It seems pretty simple, but it's keeping me busy for some time:
x^2-a-√(x-a)=0
Find roots of X in a dependency of A.
Thanks a lot.
Here's a kicker
$\displaystyle \displaystyle x^2-a-\sqrt{x-a}=0$
$\displaystyle \displaystyle x^2-a= \sqrt{x-a}$
Now square both sides
$\displaystyle \displaystyle (x^2-a)^2= x-a$
Your turn, expand the left hand side, what do you get?
True, I jumped pretty quick on that, if the RHS side was independant of x you could sub $\displaystyle u = x^2$ and make it a quadratic.
Other than that, have you seen the quartic formula?
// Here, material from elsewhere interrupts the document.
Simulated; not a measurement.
{"formula": "NaVO2(IO3)2·H2O", "space_group": "P2_1", "property": "electric field gradients and quadrupole couplings", "method": {"name": "r²SCAN+rVV10", "program": "dft", "known_error": "In our tests on 74 crystals, 83 quadrupole couplings of various elements lay typically 10% from the measured ones, and within 25% four times in five, though small ones can be far off."}, "notes": ["The gradients are for atoms at rest. Vzz is the tensor's principal value of largest size. A coupling is the size of eQVzz/h, for the isotope's tabulated quadrupole moment Q (Stone, IAEA, INDC(NDS)-0833, 2021). A site's number counts its element's sites in the structure's order.", "Spin–orbit coupling is left out, which can move the gradients at and beside I. In our tests it moved some heavy elements' by next to nothing, and Bi's in Bi₂Se₃ by over half.", "Our tests had no ²H. Where water or a CH₃, NH₃ or NH₄ group turns, a measured coupling is an average, and can be far smaller.", "The remaining notes are on the crystal's structure and ground state.", "In a chromate or an alkali metal's vanadate, the gap in r²SCAN+rVV10 can be too wide, as four were by 15 to 23% in our tests."], "caution": "Some of these results are doubtful; see the notes after them.", "structure": {"cell": {"a": 8.95, "b": 5.05, "c": 9.108, "beta": 111.42}, "sites": [["Na", "2a", 0.0377, 0, 0.3204], ["V", "2a", 0.2731, 0.5226, 0.618], ["H", "2a", 0.1178, 0.7078, 0.0834], ["H", "2a", 0.0308, 0.5224, 0.1634], ["I", "2a", 0.324, 0.9335, 0.9385], ["I", "2a", 0.3729, 0.3537, 0.3113], ["O", "2a", 0.1176, 0.6554, 0.1868], ["O", "2a", 0.1187, 0.7072, 0.5336], ["O", "2a", 0.1227, 0.7998, 0.8806], ["O", "2a", 0.2174, 0.2992, 0.7181], ["O", "2a", 0.2487, 0.1507, 0.1522], ["O", "2a", 0.2558, 0.287, 0.4388], ["O", "2a", 0.3909, 0.7629, 0.7877], ["O", "2a", 0.4242, 0.6938, 0.0888], ["O", "2a", 0.479, 0.5921, 0.5813]], "relaxed_in": "r²SCAN+rVV10", "starting_structure": "a measured one from the Crystallography Open Database"}, "values": {"sites": {"Na": {"Vzz_1e21_V_per_m2": 0.31, "asymmetry": 0.68, "isotope": "23Na", "quadrupole_coupling_size_MHz": 0.769, "highest_NQR_line_MHz": 0.413}, "V": {"Vzz_1e21_V_per_m2": 4.63, "asymmetry": 0.7, "isotope": "51V", "quadrupole_coupling_size_MHz": 5.82, "highest_NQR_line_MHz": 1.18}, "H1": {"Vzz_1e21_V_per_m2": 3.59, "asymmetry": 0.1, "isotope": "2H", "quadrupole_coupling_size_MHz": 0.248, "highest_NQR_line_MHz": 0.192}, "H2": {"Vzz_1e21_V_per_m2": 3.09, "asymmetry": 0.1, "isotope": "2H", "quadrupole_coupling_size_MHz": 0.214, "highest_NQR_line_MHz": 0.166}, "I1": {"Vzz_1e21_V_per_m2": -57.0, "asymmetry": 0.43, "Vzz_axis": "at 54° to its shortest bond (to O)", "isotope": "127I", "quadrupole_coupling_size_MHz": 948, "highest_NQR_line_MHz": 275}, "I2": {"Vzz_1e21_V_per_m2": -56.2, "asymmetry": 0.19, "Vzz_axis": "at 47° to its shortest bond (to O)", "isotope": "127I", "quadrupole_coupling_size_MHz": 935, "highest_NQR_line_MHz": 279}, "O1": {"Vzz_1e21_V_per_m2": -11.5, "asymmetry": 0.88, "isotope": "17O", "quadrupole_coupling_size_MHz": 7.15, "highest_NQR_line_MHz": 1.93}, "O2": {"Vzz_1e21_V_per_m2": 3.58, "asymmetry": 0.98, "isotope": "17O", "quadrupole_coupling_size_MHz": 2.22, "highest_NQR_line_MHz": 0.588}, "O3": {"Vzz_1e21_V_per_m2": 14.2, "asymmetry": 0.1, "isotope": "17O", "quadrupole_coupling_size_MHz": 8.76, "highest_NQR_line_MHz": 2.62}, "O4": {"Vzz_1e21_V_per_m2": -4.84, "asymmetry": 0.68, "isotope": "17O", "quadrupole_coupling_size_MHz": 3.0, "highest_NQR_line_MHz": 0.836}, "O5": {"Vzz_1e21_V_per_m2": 15.3, "asymmetry": 0.29, "isotope": "17O", "quadrupole_coupling_size_MHz": 9.49, "highest_NQR_line_MHz": 2.8}, "O6": {"Vzz_1e21_V_per_m2": 13.9, "asymmetry": 0.42, "isotope": "17O", "quadrupole_coupling_size_MHz": 8.62, "highest_NQR_line_MHz": 2.5}, "O7": {"Vzz_1e21_V_per_m2": 13.0, "asymmetry": 0.5, "isotope": "17O", "quadrupole_coupling_size_MHz": 8.04, "highest_NQR_line_MHz": 2.31}, "O8": {"Vzz_1e21_V_per_m2": 13.9, "asymmetry": 0.16, "isotope": "17O", "quadrupole_coupling_size_MHz": 8.58, "highest_NQR_line_MHz": 2.56}, "O9": {"Vzz_1e21_V_per_m2": 13.3, "asymmetry": 0.23, "isotope": "17O", "quadrupole_coupling_size_MHz": 8.26, "highest_NQR_line_MHz": 2.45}}}, "ground_state": {"method": "r²SCAN+rVV10", "program": "dft", "energy_above_hull_meV_per_atom": 0, "magnetic_order": "none"}, "notes_on_the_results": {"notes": ["By Löwdin's projections, I1's p orbital along the axis of Vzz holds 1.12 electrons, and the two across it 0.83 each on average; I2's p orbital along the axis of Vzz holds 1.12 electrons, and the two across it 0.84 each on average. These counts move charge from anions to cations, so they compare only between sites with like neighbours, and to about 0.03 electron. In our tests such counts followed large changes of a gradient, but not always those of about 10%.", "Where the asymmetry is near 1, Vzz's sign and axis say little.", "The remaining notes are on the crystal's structure and ground state.", "Its volume ends 6% smaller than in the measured structure from which it began. The calculation leaves out thermal and zero-point expansion."]}, "run_times": {"this_property": ["r²SCAN+rVV10 single point with electric field gradients (30 atoms, 96 k-points): 27 s on 16 vCPUs (AMD EPYC).", "r²SCAN+rVV10 single point (30 atoms, 96 k-points): 41 s on 16 vCPUs (AMD EPYC).", "Together these used 18 vCPU-minutes."]}}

Quartic function - Wikipedia, the free encyclopedia
x^2-a-√(x-a)=0 - Wolfram|Alpha. The solutions are ridiculos so make sure you have correct equation.
In cases like this is better to spend a minute in thinking before to connect to Wiki or Wolfram Alpha...
The relation...
$\displaystyle x^{2}-a - \sqrt{x-a}=0$ (1)
... define implicity an $\displaystyle x= f(a)$ or equivalently an $\displaystyle a=f^{-1}(x)$. Clearly finding $\displaystyle f(a)$ requires the [impratical...] solution of a quartic and finding $\displaystyle f^{-1}(x)$ requires the [easy enough...] solution of a quadratic, so that the second alternative is preferable. Ther result is...
$\displaystyle a= \frac{2\ x^{2} -1 \pm \sqrt{1+4\ x -4\ x^{2}}}{2}$ (2)
Kind regards
$\displaystyle \chi$ $\displaystyle \sigma$
In cases like this it is better a little of knowledge of elementary theory!...
The first branch of the function...
$\displaystyle a=f^{-1}(x)= \frac{2\ x^{2}-1 + \sqrt{1 + 4\ x -4\ x^{2}}}{2}$ (1)
... has the properies that $\displaystyle a(0)=0$ so that exists a neighborhood of $\displaystyle x=0$ where its inverse $\displaystyle x(a)$ exists and can also be effectively computed. The same is for the other branch...
$\displaystyle a=f^{-1}(x)=\frac{2\ x^{2}-1 - \sqrt{1 + 4\ x -4\ x^{2}}}{2}$ (2)
... for which is $\displaystyle a(0)=-1$...
Kind regards
$\displaystyle \chi$ $\displaystyle \sigma$
Wasn't satisfied from this "Quartic" solution myself, had no need to break the equation down as mentioned in Wiki (i've got the main idea). After couple of minutes was on my way to perform the same, didn't finished but the idea above was clear enough, shame i saw your post just now
Thanks.